To Walter, about char[] initialization by FF

Oskar Linde oskar.lindeREM at OVEgmail.com
Sun Jul 30 07:21:26 PDT 2006


Derek wrote:
> On Sat, 29 Jul 2006 13:27:14 -0700, Andrew Fedoniouk wrote:
> 
> 
>> ... but this is far from concept of null codepoint in character encodings.
> 
> Andrew and others,
> I've read through these posts a few times now, trying to understand the
> various points of view being presented. I keep getting the feeling that
> some people are deliberately trying *not* to understand what other people
> are saying.

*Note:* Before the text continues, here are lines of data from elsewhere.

* Ba2TiSnO6 in Amm2, uniaxial strain ε = -1% along [001]: SevenNet-l3i5+D3(BJ) (machine-learned potential) mean atomic volume 13.7 Å3/atom
* Ta2Nb2CN3 in P-6m2, (0001)-plane biaxial strain: -0.8%: PBE (remark: doubtful) density of states within about 0.2 eV of the Fermi energy 0.400 states/eV per atom, energy relative to the unstrained structure 2.188 meV atom⁻¹
* strontium cerate in P3m1, (0001)-plane biaxial strain: -1%: PBEsol+U energy relative to the unstrained structure 2.420 meV atom⁻¹, mean in-plane stress (negative in compression) -2.568 GPa
* InGa2BN4 in P3m1: HSEsol calculated minimum direct band gap 2.007 eV
* alpha-silicon nitride in P31c: PW91 hole conductivity effective mass (directional harmonic mean) 1.394 m_e
* aluminum, at p = 4.5 GPa: PET-OMat-S (machine-learned potential) mean atomic volume 15.6 Å3/atom [experiment: Al (Fm-3m) at ambient pressure: volume = 16.60 Å³/atom (diffraction)]
* GeSb2Te4, sheet, +2% uniaxial strain along a shortest lattice vector: PBE (remark: doubtful) IP 4.59 eV
* SnPtS4 in P3m1, uniaxial strain ε = -2.4% along [11-20]: LDA calculated band gap Eg 0.51 eV
* Al2PSb in R3m: r2SCAN mean atomic volume 24.8 Å3/atom
* ordered Mg0.2Zn0.8O in P3m1: rigid-ion Morse (force field) mean atomic volume 11.7 Å3/atom
* ScInSe3, sheet: LDA mean nearest-neighbour (NN) spacing 2.631 Å, separation of the outermost nuclei along the surface normal 6.330 Å, a 3.816 Å, unit-cell parameter b 6.689 Å, Sc-site bond length averaged over the 6 nearest neighbours 2.682 Å
* HfZr2SiO8 in Amm2, in the unit cell of HfZr2TiO8: LAK calculated band gap Eg 3.94 eV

Computed values

At the DFT (r2SCAN) level, interstitial O at the Σ7 (321)[-111] symmetric tilt grain boundary in bcc W (one O atom per 0.38 nm² of GB area, tension normal to the GB at 0 K, lateral lattice parameters fixed, 60-site bicrystal, minimum width 5.5 Å, GB spacing 13 Å, strain relative to the length of the clean bicrystal) shows a distance between the W-W neighbours that the load stretches most (at 0% strain) of 3.10 Å and a largest interstitial hole radius at 0% strain, measured to the nearest atom centre of 2.1 Å.
According to PBE0-D3(BJ) on r2SCAN+rVV10 geometries, the reaction Al-O + HF → Al-F + H-O of one molecule with one Al-O bond in non-crystalline Al₂SiO₅ (attack at Al in 4-fold O coordination, leaving O attached to 1 Si and 1 Al with a bond angle of 156°, at one 1.72 Å bond selected for a low-energy TS) (remark: a learned potential made the glass; the molecule splits at another bond first; the attacked bond doesn't fully break) has a calculated band gap Eg of the simulation cell (Γ point, product) of 6.04 eV.
At the HISS level, the C–H complex (Cᵢ–Hᵢ) in diamond cubic Si (total magnetic moment 1 μB for q = 0 and 0 μB for q = -1) (remark: such values missed their lab check) shows a vertical photoionisation energy for electron release from charge state -1 of 0.29 eV and a vertical emission energy for radiative capture of a hole by the defect in charge state -1 of 1.13 eV.
According to DFT (r2SCAN), an O atom (bonded to 1 Ga and 3 Zn; 3.09 Å from the defect) at an O vacancy (charge +2; the missing O was bonded to 1 In, 1 Ga and 1 Zn; nearest metals In at 2.2 Å, Zn at 2.7 Å, Ga at 2.8 Å, Zn at 3.0 Å and Zn at 3.2 Å) in InGaZnO₄ (amorphous, low density, 5.24 g/cm³) (remark: such values missed their lab check; a learned potential made the glass) has a ¹⁷O quadrupolar coupling constant C_Q of 1.86 MHz and an asymmetry parameter η of the electric field gradient tensor of 0.86.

{"compound": "NbMo3S8", "space_group": "Pmm2", "system": "strained +1.5% in shear between [100] and [001]", "method": "PBE+D3(BJ)", "DOS near EF (about ±0.4 eV) [states/eV per atom]": 0.241, "strain energy Es [meV atom⁻¹]": 0.975, "stress in shear [GPa]": 1.216}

This is a sad situation.
> 
> Andrew seems to be stating ...
> (a) char[] arrays should be allowed to hold encodings other than UTF-8, and
> thus initializing them with hex-FF byte values is not useful.
> (b) UTF-8 encoding is not an efficient encoding for text analysis.
> (c) UTF encodings are not optimized for data transmission (they contain
> redundant data in many contexts).
> (d) The D type called 'char' may not have been the best name to use if it
> is meant to be used to contain only UTF-8 octets.
> 
> I, and many others including Walter, would probably agree to (b), (c) and
> (d). However, considering (b) and (c), UTF has benefits that outweigh these
> issues and there are ways to compensate for these too. Point (d) is a
> casualty of history and to change the language now to rename 'char' to
> anything else would be counter productive now. But feel free to implement
> your own flavour of D.<g>
> 
> Back to point (a)... The fact is, char[] is designed to hold UTF-8
> encodings so don't try to force anything else into such arrays. If you wish
> to use some other encodings, then use a more appropriate data structure for
> it. For example, to hold 'KOI-8' encodings of Russian text, I would
> recommend using ubyte[] instead. To transform char[] to any other encoding
> you will have to provide the functions to do that, as I don't think it is
> Walter's or D's responsibilty to do it. The point of initializing UTF-8
> strings with illegal values is to help detect coding or logical mistakes.
> And a leading octet with the value of hex-FF in a UTF-8 encoded Unicode
> codepoint *is* illegal. If you must store an octet of hex-FF then use
> ubyte[] arrays to do it.

Thank you for the clear summary.

Apart from the obvious (d), I think there are two reasons this char 
confusion comes up now and then.

1. The documentation may not be clear enough on the point that char is 
really only meant to represent an UTF-8 code unit (or ASCII character) 
and that char[] is an UTF-8 encoded string. It seems it needs to be more 
stressed. People coming from C will automatically assume the D char is a 
C char equivalent. It should be mentioned that dchar is the only type 
that can represent any Unicode character, while char is a character only 
in ASCII.

The C to D type conversion table doesn't help either:
http://www.digitalmars.com/d/ctod.html
It should say something like:
char => char (UTF-8 and ASCII strings) ubyte (other byte based encodings)

2. All string functions in Phobos work only on char[] (and in some cases 
wchar[] and dchar[]), making the tools for working with other string 
encodings extremely limited. This is easily remedied by a templated 
string library, such as what I have proposed earlier.